Stephanie Kuehnert’s second novel, Ballads of Suburbia, brought me right back to those heady, mid-90s days of endless troubles and tears. Kara has left her Illinois home for college in California, and comes back in Christmas 1999, wary about facing her demons, but knowing she has to. We get Kara’s story—one of teenage love, drugs, and intense pain—through flashbacks, as she remembers her past while visiting for the first time. There are some absolutely heartbreaking scenes, as Kara and her friends deal with hard drug use, depressive and suicidal thoughts, and domestic abuse: things we know teenagers deal with, but is rarely written as bluntly as in Kuehnert’s book.

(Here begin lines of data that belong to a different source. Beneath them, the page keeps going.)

Please note that all values here are machine-learned estimates of the indicated method's results, not actual calculations or measurements. Some random noise has been added.

Within the estimated r2SCAN meta-GGA approximation, the work of adhesion (energy per area to part the interface into relaxed surfaces, leaving the impurity where the energy is lower) for the Re(0001)/rock salt-type NbN(001) stack with 0.33 ML of O between the layers (remark: not checked against measurements) takes the value 1.3 J/m².
We consider an interface holding 1.2e15 atoms/cm² of C between Mo(110) and ZrO2(001) (tetragonal zirconia type) (remark: this method failed a lab check: a work of adhesion's change between two substrates), for which the estimated r²SCAN+rVV10 relaxed adhesion energy (work per area to split the interface, minimized over which surface keeps the impurity) is 0.51 J/m².
Estimated relaxed film-substrate work of separation for bixbyite-type Y2O3(110) covered first with Ti at 11.4 atoms per nm² and then with Ni(111) (remark: this method failed a lab check: a work of adhesion's change between two substrates) (estimated r²SCAN+rVV10): 2.5 J/m².
The estimated r2SCAN meta-GGA number for the relaxed separation work of ζ-Fe2N-type V2C(110) coated with TiN(001), with a sheet density of 4.6e14 Ti atoms per cm² at the boundary (remark: not checked against measurements) is 2.2 J/m².
For the film-substrate work of separation (including relaxation, with the impurity remaining on the surface where it is more stable) for Au(111) on baryte-type BaSO4(100) with an amount of B equivalent to 0.33 ML between them (remark: not checked against measurements), the estimated r2SCAN meta-GGA value is 0.6 J/m².
System: Sr(111) on ζ-Fe2N-type V2C(111) with O impurities at 1.2e15 cm⁻² between them (remark: this method has passed no lab check, and failed one on pairs that react); functional: estimated r²SCAN+rVV10; separation energy per unit area (after relaxation, impurity kept on the side that minimizes the energy): about 2.17 J/m².
Entry for Pd(001) on rutile-type RuO2(101) with 9.6 atoms/nm² of S trapped beneath the film (remark: not checked against measurements): estimated r2SCAN meta-GGA relaxed work of separation (impurity left on the energetically preferred surface) = 0.4 J/m².
Applied to Cu(001) on aluminium diboride-type ScB2(10-11) with 11.9 atoms/nm² of H where the two meet (remark: not checked against measurements), estimated r2SCAN meta-GGA gives the relaxed separation energy per unit area as 1.2 J/m².
Within estimated r2SCAN meta-GGA, the film-substrate work of separation (including relaxation, with the impurity remaining on the surface where it is more stable) for Rh(001)/rutile-type IrO2(100) with N at a dose of 7.1e14 cm^-2 between film and substrate (remark: not checked against measurements) comes to about 1.6 J/m².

The device that ties the book together is the titular collection of ballads (in the traditional sense, Kara is sure to assert, of a story-song) that Kara and her friends put together to exorcise their demons. Every main character in the novel writes their ballad, the story of something in their lives that made them who they are, for better or for worse, in a notebook. That Kara eventually is able to take the stories and make something wonderful out of them is a testament to the strength of the character, and the redemptive power of writing itself.
Kuehnert’s characters reside in Oak Park, a northern Chicago suburb, and an area that is familiar to Kuehnert, as she lives in a Chicago suburb and received her MFA from Columbia College. The familiarity and seemingly love/hate relationship with the area are obvious in the novel, as the setting is wonderfully described, from the park where Kara and her friends go to smoke and skate, to grungy basement parties, to the unbearable places Kara and her friends call home. The mid-90s setting and allusions to grunge and punk music endeared themselves to me, and produced that intense sense of nostalgia, especially when Kuehnert describes driving around with the music as loud as possible, screaming along to your favorite songs.
Although I never had quite the amount of trouble that Kara and her friends did, there is still a thread that binds us together, and made me appreciate the novel as both a reminder and a cautionary tale. Please note: the novel features somewhat graphic descriptions of drug use and self-mutilation that some might find triggering.